App fever is spreading.
We can trace the origins back to an Apple orchard in Cupertino, Calif. The iPhone's wildly popular App Store distributed more than a billion applications -- software built by third-party developers that can do myriad things including accessing Facebook and playing radio stations, but we're sure you already knew that -- in its first year.
Thanks to the popularity of the Apple Inc. phone and its software marketplace, everyone wants a piece of the apption -- sorry, action.
As I put our review unit of the T-Mobile MyTouch cellphone, which runs Google's Android mobile operating system, through its paces (review coming later), the interface places its "thousands of downloadable applications" at the forefront.
Meanwhile, a co-worker nearby scours his BlackBerry to try to find Research in Motion Ltd.'s App World store. Another proudly flicks through pages of apps on his iPhone.
Verizon Communications Inc. has been selling software through its phones for four to five years via its Get It Now service, said Ed Ruth, a business development representative for Verizon Wireless who works with developers. But that digital store doesn't have the word "app" in its name.
So, the company is preparing to launch a Verizon App Store, which is geared toward the growing smart phone market. The mobile marketplace will unlock ...
... certain network-exclusive features to developers. The software will sit alongside whatever other app options a phone might have, Ruth said.
Last night, I saw a Verizon commercial advertising the "app-friendly EnV," a touch-screen phone. It appears to be part of a Verizon guerrilla ad campaign to keep customers appcited -- sorry, excited -- about its non-Apple-branded phones.
But Verizon's ads aren't nearly as ruthless as Sprint Nextel Corp.'s.
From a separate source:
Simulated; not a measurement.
{"formula": "SrGa2AlGe", "space_group": "Imm2", "property": "orbital make-up of the electronic states", "method": {"name": "r²SCAN, with Löwdin's projections of the states", "program": "our DFT code", "known_error": "In our tests on 61 crystals, our DFT code and VASP agreed within 0.05 eV on a centre and 1 point on a share nine times in ten, but another choice of orbitals often changes a share by 10 to 60% of itself, and typically moves a centre by 0.1 eV, or by 0.3 for an early metal's d and 0.7 for a metal's p."}, "notes": ["Our DFT code projects the states on free atoms' orbitals, made orthogonal by Löwdin's method, and our own script averages over energy, so counts and shares are approximate.", "A shell's centre is the mean energy of the middle 80% of its filled states, over all its element's atoms, and its marks are the means around their 10% and 90% points. Its count includes its share of the bonds, so a formally empty shell has one too.", "Energies are from the Fermi level, and states are counted down to −17 eV. A shell may have gaps between its marks, so its centre is a mean and needn't be a level. Weight in a distant band can pull a mark far out, and the centre too.", "Densities of states are of both spins, and are converged to about 5%, except beside narrow peaks and in dips. Those at the Fermi level are averaged over about 0.1 eV, so beside a steep edge they take in its tail.", "The rest of the states lies in shells that aren't named, such as most elements' outer s, or in no orbital, as between the atoms. Most metals' empty p shells aren't projected on, so their neighbours' counts and shares take in part of that weight.", "The empty d shell of Sr is projected on for the shares, and not for the counts.", "The d shell of Sr is wide enough to take in part of the neighbours' states, so its weight at the Fermi level can be too high."], "structure": {"cell": {"a": 4.412, "b": 4.624, "c": 10.516}, "sites": [["Sr", "2a", 0, 0, 0], ["Ga", "2a", 0, 0, 0.3719], ["Ga", "2b", 0, 0.5, 0.7451], ["Al", "2b", 0, 0.5, 0.2501], ["Ge", "2a", 0, 0, 0.6164]], "relaxed_in": "r²SCAN", "starting_structure": "a calculated one from the Alexandria database"}, "values": {"filled_shells": {"Ga 4s": {"electrons_per_atom": 1.1, "centre_eV": -6.84, "lower_mark_eV": -10.5, "upper_mark_eV": -1.9}, "Ga 4p": {"electrons_per_atom": 2.3, "centre_eV": -3.82, "lower_mark_eV": -8.8, "upper_mark_eV": -1.0}, "Al 3p": {"electrons_per_atom": 2.0, "centre_eV": -4.28, "lower_mark_eV": -9.8, "upper_mark_eV": -1.1}, "Ge 4s": {"electrons_per_atom": 1.3, "centre_eV": -9.14, "lower_mark_eV": -11.1, "upper_mark_eV": -3.5}, "Ge 4p": {"electrons_per_atom": 3.1, "centre_eV": -3.67, "lower_mark_eV": -7.1, "upper_mark_eV": -1.3}}, "states_at_the_fermi_level_per_eV_per_atom": 0.31, "mean_states_per_eV_per_atom_in_ranges_from_the_fermi_level": {"−1.5 to 0 eV": 0.25, "−0.3 to 0 eV": 0.25, "0 to 0.3 eV": 0.43, "0 to 1.5 eV": 0.42}, "shares_at_the_fermi_level_percent": {"Ga 4p": 26, "Sr 4d": 18, "Al 3p": 13, "Ga 4s": 12, "Ge 4p": 11, "Ge 4s": 8, "the rest": 12}, "states_at_the_fermi_level_per_eV_per_atom_of_its_element": {"Sr 4d": 0.28, "Ga 4s": 0.091, "Ga 4p": 0.2, "Al 3p": 0.21, "Ge 4s": 0.12, "Ge 4p": 0.17}}, "ground_state": {"method": "r²SCAN", "program": "our DFT code", "energy_above_hull_meV_per_atom": 106, "magnetic_order": "none"}, "notes_on_the_results": {"notes": ["Within 1.5 eV of the Fermi level the density of states, per eV and atom and averaged over about 0.1 eV, is highest (0.50) at +1.45 eV. Within 1.5 eV of the Fermi level it is lowest (0.21) at −0.50 eV."]}, "run_times": {"this_property": ["Our DFT code, r²SCAN single point with density of states, 2 runs (5 atoms, 9×9×9 k-mesh, 16×16×16 k-mesh for the density of states): 21 to 22 s each on 16 vCPUs (AMD EPYC).", "Of these, the runs added for the analysis of the shells (methods run: r²SCAN) used 5.9 vCPU-minutes.", "Of these, the runs added for the analysis of the Fermi level (methods run: r²SCAN) used 5.6 vCPU-minutes.", "A calculation may also rest on runs that weren't added for it."]}}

The company's commercials say Sprint subscribers are saving enough money on Internet-enabled, app-happy cellphones compared with AT&T's iPhone customers that they could build a Dunkin' Donuts in space.
Just look at the websites for the three major U.S. telecoms that aren't called AT&T. Each of them repeatedly make references to apps. AT&T doesn't say the word anywhere on its page -- the picture of the iPhone should suffice.
Everyone wants a piece of the Apple pie.
There were 5,400 mentions of the word "app" in news articles in just the last month, according to a Google News search.
Geek celebrities gush about their favorite apps in this blog post. This post talks about how one app could "save public radio." And this BBC News story predicts that apps will be "as big as the Internet." (Though, Google says otherwise, despite catering to apps on Android.)
It's not just telecoms that are blathering about apps.
Earlier this week, I received a news release from Panjiva, an online resource for information on international business. The company is promoting its "app store," which allows third-party developers to feed their data into the service. I note that Panjiva's use of the word "app store" makes no sense.
"It's a loose analogy," spokesman Cody Barbierri said. "Well, it got you interested enough to talk to us, didn't it?"
Welcome to the tech world's newest buzz word. Are you sick of it yet?